Optimizing Boomi's Document Cache with Parallel Processing
Managing Boomi's document cache, especially with parallel processing, can be challenging. Boomi's document cache allows storing and retrieving documents during process execution, useful for data correlation and lookups. However, direct integration of caching with parallel processing can lead to conflicts, particularly in multi-node environments. Subprocesses and concurrent caching comes handy to address these challenges.
Consider a Boomi process that writes documents to the cache. This can become complex when multiple processes access it simultaneously. Here's an example caching scenario:
- Write Attempt: The process attempts to write a document to the cache.
- Full Cache Check: The process checks if the cache is full.
- Cache Clearing: If the cache is full, it is cleared.
- Verification: The process confirms the cache is empty.
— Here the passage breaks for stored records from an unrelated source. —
Simulation summary

CoNaF4 in Cmmm was studied in LDA, where its largest spin moment on one atom equals 3.117 μB.
Within r²SCAN, a N-on-O substitution (NO) in copper indium oxide (CuInO2) in P63/mmc (doped with 25% nitrogen) is found to have a largest spin moment on one atom of 0.250 μB.
Within HSE, VPbO3 in P4mm is found to have a largest spin moment on one atom of 0.718 μB.
A neutral Hf vacancy defect (VHf) (6-fold site) in Hf3Zr3N8 in Imm2 (28 atoms/cell) was studied in r²SCAN, where its largest spin moment on one atom equals 0.461 μB.
vanadium tetrafluoride (VF4) in P21/c was studied in r2SCAN+D3(BJ), where its largest spin moment on one atom equals 1.009 μB.
Measurements on FeCu2GeS4 (I-42m) find an ordered moment of 3.5 μB (for Fe, 4.2 K, powder neutron diffraction). Within rSCAN, FeCu2GeS4 in Fmm2 is found to have a largest spin moment on one atom of 3.307 μB.
Within GGA-PBE, SrCa3Sc2Ru2O12 in R3 (remark: doubtful) is found to have a largest spin moment on one atom of 1.961 μB and an energy of mixing from Sr2ScRuO6 and Ca2ScRuO6 in the R-3 structure of 4.449 meV/atom.
Within r²SCAN, the (101) face of protactinium tetrabromide (PaBr4) in I41/amd (slab thickness = 5.9 Å) is found to have a largest spin moment on one atom of 0.924 μB.
Within GGA-PBE, Ni6GeAl in P4/mmm is found to have a largest spin moment on one atom of 0.191 μB.
The (110) surface of VNbO4 in I41md (7.0 Å film) was studied in r²SCAN, where its largest spin moment on one atom equals 1.469 μB.
A (100)-cut slab of AlVLi2O4 (with a thickness of about 10 Å, orientation given in the ordered crystal's own axes) was studied in r²SCAN, where its largest spin moment on one atom equals 1.452 μB.
Within r²SCAN, the (001) face of NbNiO4 in P2/c (slab thickness = 9.9 Å) is found to have a largest spin moment on one atom of 0.856 μB.
Within LDA, a two-dimensional (2D) nanosheet of rhombohedral chromium trichloride (2-layer stack) is found to have a largest spin moment on one atom of 2.635 μB and a hole mass (harmonic mean over directions) of 2.707 m_e.
The (100) face of TiBrCl in P4/nmm (slab thickness = 9.2 Å) was studied in GGA-PBEsol, where its largest spin moment on one atom equals 1.659 μB.
A (001) film of Co3Se4 (about 11 Å thick) was studied in r²SCAN (remark: doubtful), where its largest spin moment on one atom equals 1.334 μB.
Within rSCAN, a two-dimensional (2D) nanosheet of Cr2Si2TeS5 (remark: not the ground state) is found to have a largest spin moment on one atom of 3.107 μB.
A two-dimensional (2D) nanosheet of Ni2FeBr6 in C2/m (1-layer-thick film) was studied in GGA-PBEsol, where its largest spin moment on one atom equals 3.537 μB.
Within LDA+U, CuMgO3 in R-3 is found to have a largest spin moment on one atom of 0.526 μB.
Within rVV10, a two-dimensional (2D) nanosheet of GeCr2SiSe6 in R3 (2-layer stack) is found to have a largest spin moment on one atom of 2.842 μB.
Within HSE, PaS2 in Fm-3m is found to have a largest spin moment on one atom of 0.775 μB.
Within r²SCAN, a neutral Zr vacancy defect (VZr) in Ti3ZrO8 in Cmmm (48 atoms/cell) is found to have a largest spin moment on one atom of 0.404 μB.
The (110) surface of L10 NiFe in P4/mmm (5.3 Å film) was studied in GGA-PBE, where its largest spin moment on one atom equals 2.971 μB.
Within rVV10+U, Ca2ZnCoSi4O12 in C2 is found to have a largest spin moment on one atom of 2.754 μB.
In the lab, Zn2EuAs2 (P-3m1) shows an ordered moment of 7.33 μB (single crystal, for Eu, 4 K, single-crystal neutron diffraction). Within PBE+D3(BJ)+U, Zn2EuAs2 in P-3m1 is found to have a largest spin moment on one atom of 6.719 μB.
A vanadium-on-Ti substitution in PtTi2Ba4O10 in Cmce (1 in every 4 substituted) was studied in GGA-PBE (remark: doubtful), where its largest spin moment on one atom equals 0.624 μB.
CoZn4O5 in Immm was studied in LAK, where its largest spin moment on one atom equals 2.684 μB.
Neutral Bi on the Se site (BiSe) (next to 3 Bi) in a sheet of BiSbSe3 (supercell of 35 atoms at an in-plane biaxial strain of +1.5%) was studied in HSE, where its largest spin moment on one atom equals 0.232 μB.
Within GGA-PBEsol, Co3LiO6 in C2/m is found to have a largest spin moment on one atom of 0.545 μB.
A neutral Sb vacancy defect (VSb) (site 2 of 3) in Al6PAs2Sb3 in P3m1 (48 atoms/cell) was studied in r²SCAN, where its largest spin moment on one atom equals 0.122 μB.
A neutral N vacancy defect (VN) (site 1 of 4) in SiGe3N4O2 in P1 (30 atoms/cell) was studied in r²SCAN, where its largest spin moment on one atom equals 0.274 μB.
As measured, Mn3O4 (I41/amd) has an ordered moment of 3.05 μB (hausmannite, for Mn, 29 K, octahedral B site). Within GGA-PBEsol, trimanganese tetroxide (Mn3O4) in I41/amd is found to have a largest spin moment on one atom of 4.029 μB.
Within LDA, a two-dimensional (2D) nanosheet of NiMnCl2I2 in Cm (1-layer-thick film) is found to have a largest spin moment on one atom of 4.425 μB.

You might wonder what the challenge is; it's with parallel processing.
Parallel Processing challenge
Let's take a sample process built using Boomi Platform to process documents:

This process includes:
- Flow Control component - for running parallel processes (with Processes as the Parallel Processing Type)
- Message component - for generating a unique ID
- Map component - often the most resource-intensive
However, running these Flow Control, Message, and Map components directly within the main caching process can lead to unexpected issues. Why? Because the Flow Control component distributes parallel processes across multiple nodes (in a runtime cluster or Cloud environment). Since the cache isn’t accessible between nodes or processes, this can create conflicts, leading to inconsistent behavior and unexpected errors.
The solution is to use subprocesses instead of executing these components in the main caching process.
Subprocess solution

A separate subprocess for the Flow Control, Message, and Map components resolves this challenge by isolating document processing from the caching logic, and avoiding cross-node conflicts.
Concurrent Caching
After the subprocess completes, a second Flow Control component steps in to manage the documents streaming back (with Threads as the Parallel Processing Type). Since multiple documents may return simultaneously, they can be written to the cache concurrently using the main process’s multithreading capabilities. This ensures high throughput and prevents bottlenecks.
By structuring workflows this way, you achieve:
- Faster Processing - The Map execution speeds up with parallel processing.
- Efficient Concurrent Caching - Documents returning from subprocesses are written to the cache without delays, maximizing performance.
To sum it up, caching in a parallel processing environment requires strategic planning. By using subprocesses for document handling and Flow Control to manage concurrent caching, you can significantly boost efficiency in the Boomi Enterprise Platform.
Want to fine-tune your caching strategy? Try this approach and watch your performance scale!